▶ [To do] In the forum thread about OS X Lion recovery, how much space does res1233 say they would gladly give up for a full recovery partition?

This may be adaptable to work with USB.

http://www.macrumors.com/2011/07/18/make-an-os-x-lion-boot-disc/

Because god knows, if Apple and Jobs don't bless it and you f something up, they will void your warranty.:rolleyes:

I doubt an OS software installation issue would void your warranty.

res1233
Aug 8, 2011, 06:26 PM
Apple should really have given us the choice for a full recovery partition or the internet-connected one that is currently default. I'd gladly give up 4GB of space for a full recovery partition.

MilkMan4
Aug 8, 2011, 06:27 PM
ok can anyone help me?!

i did this little thing, and i put it on my 4gb flash drive that had some other files of mine on it. after i did it, my mac would not read the flash drive, and then i saw that on the apple site it said it would only show up when you restart and hold command. and when i plug it into my windows computer, it says it is not formatted, and that if i format it, all data will be erased. So is there any way i can get into my flash drive and get this lion thing off of it so i can have my files back?!

ouimetnick
Aug 8, 2011, 06:27 PM
With our reading the entire thread, this method can't replace the unofficial method. This method supposedly downloads a FRESH copy of Lion (so you need internet access) The unoffiial method has the FULL version of Lion, so installing it doesn't require internet access. Funny how it said downloading additional components during the installation (I did a fresh install) I wasn't connected to wifi, so it had no internet access, so it can't download.

munkery
Aug 8, 2011, 06:28 PM
EDIT: Saw that multiple people posted this many times while I was waiting for my proxy to post the message. Sorry for the dupes.

No problem.

Why do you use a proxy?

What proxy do you use?

thetoad30
Aug 8, 2011, 06:28 PM
I doubt an OS software installation issue would void your warranty.

You mean like Jail Breaking? It's only software, too... Just saying.

Most people don't realize that if you don't use Apple's way, they don't have to support it. I'm not saying they won't, but they don't have to contractually.

That includes upgrading your memory (or it did on the unibody Macbook's back in 2007) or your hard drive.

Just saying.

thetoad30
Aug 8, 2011, 06:29 PM
No problem.

Why do you use a proxy?

What proxy do you use?

Work computer/internet.

Not sure of the proxy since I'm not in the tech department. But I do know they route all of the internet through the WAN pipe coming to this campus, down to the mother campus, which then translates out through the internet. So not only does the pipe I'm on carry the internet, but also all of the corporate LAN traffic. Guess which one gets prioritized? :)

justinfreid
Aug 8, 2011, 06:31 PM
Thanks Apple.

But, it would have been nice for this to have been announced prior to all the whining that occurred about the lack of physical media options.

It may have happened because of all the whining.

Frosties
Aug 8, 2011, 06:31 PM
This is false!

▶ [Data section]
With r²SCAN+rVV10 with HSE06 band edges, we obtain for Rh(100) (Fm$\bar{3}$m) on a SrMoO$_4$(001) (I4$_1$/a) substrate (remark: this method failed a lab check: a barrier's change between two metals on one substrate) an electron barrier height of 1.27 eV and a hole barrier height of 3.91 eV. Calculations on Ti(10$\bar{1}$0) (P6$_3$/mmc) grown on TiC(100) (Fm$\bar{3}$m) with r²SCAN+rVV10 yield an interfacial work of separation of 4.09 J m⁻², a shortest film–substrate distance of 2.10 Å and an interfacial contact potential of -0.525 eV. With r²SCAN+rVV10 with HSE06 band edges, we obtain for TiTc(100) (Pm$\bar{3}$m) on a SrZrO$_3$(100) (Pm$\bar{3}$m) substrate (remark: this method failed a lab check: a barrier's change between two metals on one substrate) an electron barrier height of 1.73 eV and a hole barrier height of 3.12 eV. With r²SCAN+rVV10 with HSE06 band edges, we obtain for Fm-3m CaS(100) on Fm-3m K2Te(110) a valence band offset of the film with respect to the substrate of -0.523 eV and a conduction band offset of the film with respect to the substrate of 0.0915 eV.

| compound | space group | functional | unscreened plasma energy of free electrons [eV] | lowest plasmon [eV] | plasmonic quality −ε1/ε2 at 633 nm | sunlight absorbed by an opaque piece [%] | daylight through a 10 nm film [%] | mean interband ε2 from 800 to 2500 nm |
|---|---|---|---|---|---|---|---|---|
| ThAu₂Hg | Fm3̄m, #225 | DFT (r2SCAN) | 6.05 | 12.18 | 1.2 | 32 | 51 | 37 |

DFT results

LaGaN$_{2}$ (space group I$\bar{4}$2d, #122)
functional: r2SCAN
ion-clamped dielectric constant: 7.44
lowest zone-centre optical mode frequency: 129 cm-1
highest zone-centre phonon wavenumber with the longitudinal-optical (LO) correction: 662 cm-1
average polar-mode frequency ⟨ω⟩: 194 cm-1

K$_{7}$NaNb$_{8}$O$_{16}$F$_{16}$ (space group P1, #1)
functional: r2SCANh
ion-clamped dielectric constant: 2.99
lowest zone-centre optical mode frequency: 33 cm-1
highest zone-centre phonon wavenumber with the longitudinal-optical (LO) correction: 983 cm-1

▶ [Response] 4GB